The renovated stucco-and-glass home with its rooftop deck overlooks Long Island Sound with views of the Throgs Neck and Whitestone bridges. There is a 300-foot pier with a lift for a 50-foot boat, a dock with LED lighting and steps to a private beach.
Among the seven bedrooms and seven baths is the 2,500-square-foot master suite, which includes two 50-inch fold-down flat-screen TVs, fireplace, powder room and kitchenette.
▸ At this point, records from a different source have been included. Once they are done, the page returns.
## NiMoO4 (nickel(II) molybdate) in Cmcm
ML-r2SCAN+U results
ΔE to next CB (same spin): 0.0 eV

## CsLuMnO3 in Cmcm
ML-r2SCAN+U results
ΔE to next CB (same spin): 0.8 eV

Surrogate-model predictions for possibly hypothetical materials.

formula; symmetry; method; result
BeCaGe; P4/nmm, no. 129; ML-HSE06; predicted VBM–CBM gap 0.00 eV
Ga4CaBaO8; Imm2, no. 44; ML-r²SCAN; static k value 11.5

Sr₂GaSiP (010) surface (P2₁/m, #11) / ML-r2SCAN / E_vac − E_VBM: 3.22 eV
Mg₄MnTe₄O (110) surface (I-4, #82) / ML-r2SCAN+rVV10 / E_vac − E_VBM: 5.59 eV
# A fitted model's guesses for known or invented materials

[ML-r2SCAN+rVV10] amorphous Al48Ta27Hf25 oxide (remark: a learned potential made the glass): formation energy = -3.29 eV/atom
[ML-r2SCAN+rVV10] non-crystalline Al-B-O-N (cation ratio Al:B = 78:22, N/(N+O) = 0.53) (remark: a learned potential made the glass): formation energy = -2.05 eV/atom
[ML-r2SCAN+rVV10] non-crystalline Ge–Te–S (49 at.% Ge, 17 at.% Te and 34 at.% S) (remark: a learned potential made the glass): formation energy = -0.08 eV/atom
[ML-r2SCAN+rVV10] non-crystalline Si–Se–S (33 at.% Si, 46 at.% Se and 21 at.% S) (remark: a learned potential made the glass): formation energy = -0.44 eV/atom
[ML-r2SCAN+rVV10] non-crystalline hafnium scandium phosphorus oxide (Sc/(Hf+Sc+P) = 0.12, P/(Hf+Sc+P) = 0.08) (remark: a learned potential made the glass): formation energy = -3.65 eV/atom
[ML-r2SCAN] a-Fe–Co–Zr (45 at.% Fe, 31 at.% Co and 24 at.% Zr) (remark: a learned potential made the glass): formation energy = -0.01 eV/atom
[ML-r2SCAN+rVV10] non-crystalline HfYSrOx (Hf:Y:Sr = 59:31:10) (remark: a learned potential made the glass): formation energy = -3.76 eV/atom
[ML-r2SCAN+rVV10] non-crystalline YSiTiOx (Y:Si:Ti = 57:38:5) (remark: a learned potential made the glass): formation energy = -3.53 eV/atom
[ML-r2SCAN+rVV10] non-crystalline Hf–Ga–Sn–Se (52 at.% Hf, 9 at.% Ga, 9 at.% Sn and 30 at.% Se) (remark: a learned potential made the glass): formation energy = -0.76 eV/atom
[ML-r2SCAN+rVV10] non-crystalline B:H (21 at.% H, mass density 2.326 g cm⁻³) (remark: a learned potential made the glass): formation energy = 0.19 eV/atom
[ML-r2SCAN+rVV10] non-crystalline B-Si-O-N (cation ratio B:Si = 54:46, N/(N+O) = 0.93) (remark: a learned potential made the glass): formation energy = -1.14 eV/atom
[ML-r2SCAN+rVV10] amorphous Ge44S48Te8 (remark: a learned potential made the glass): formation energy = -0.16 eV/atom
[ML-r2SCAN+rVV10] amorphous Zn56In28As16 oxide (remark: a learned potential made the glass): formation energy = -1.67 eV/atom
[ML-r2SCAN+rVV10] amorphous Zn65Mg25Sn10 oxide (remark: a learned potential made the glass): formation energy = -1.88 eV/atom
[ML-r2SCAN+rVV10] amorphous Cu48La40B12 oxide (remark: a learned potential made the glass): formation energy = -2.55 eV/atom
[ML-r2SCAN+rVV10] amorphous C59N31Mg10 at 2.348 g/cm³ (remark: a learned potential made the glass): formation energy = -0.12 eV/atom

The master bath suite has another 50-inch television as well as a Jacuzzi pool, solarium, his-and-hers bathrooms and a five-person granite steam shower.
There is also an indoor-outdoor pool with handmade and hand-laid Mexican tile with gold-leaf inserts as well as two 65-inch TVs, underwater speakers, built-in benches, a fireplace and an integrated Jacuzzi.
The 1.25-acre property is listed with Soheila Sharf of Soheila Sharf Realty.
-- Valerie Kellogg
OLD SAG HARBOR This 1840 Sag Harbor home, listed for $1,795,000, was once the summer home of philanthropist Margaret Olivia Sage, the wife of railroad executive and politician Russell Sage and the founder of the Russell Sage Foundation.
Sage left her mark on Sag Harbor with contributions that included the funding of the John Jermain Memorial Library (named after her grandfather), Pierson High School and Mashashimuet Park, says Jane Babcook, a vice president of The Corcoran Group, who is marketing the home.
Sage had this house moved by horse in 1910. It rests on its original foundation, which was taken apart, stone by stone, and reassembled on its current location.
Also, the house was expanded that year, with an addition that included a kitchen with a staircase that ascended to a new bedroom.
The next addition came in 2001, when a first-floor master suite and a solarium-style living room as well as a two-car garage were built.
Today, the updated house -- owned by Larry and Jacqui Perrine, part owners of Channing Daughters Winery in Bridgehampton -- retains many original features, Babcook says.
Among them are detailed trim, the doors and an arched entranceway referred to as the coffin wall, which leads to the room where wakes may have been held. Other features include a catty-corner built-in shelf with cabinet and a working fireplace in the "winter room," the original part of the house.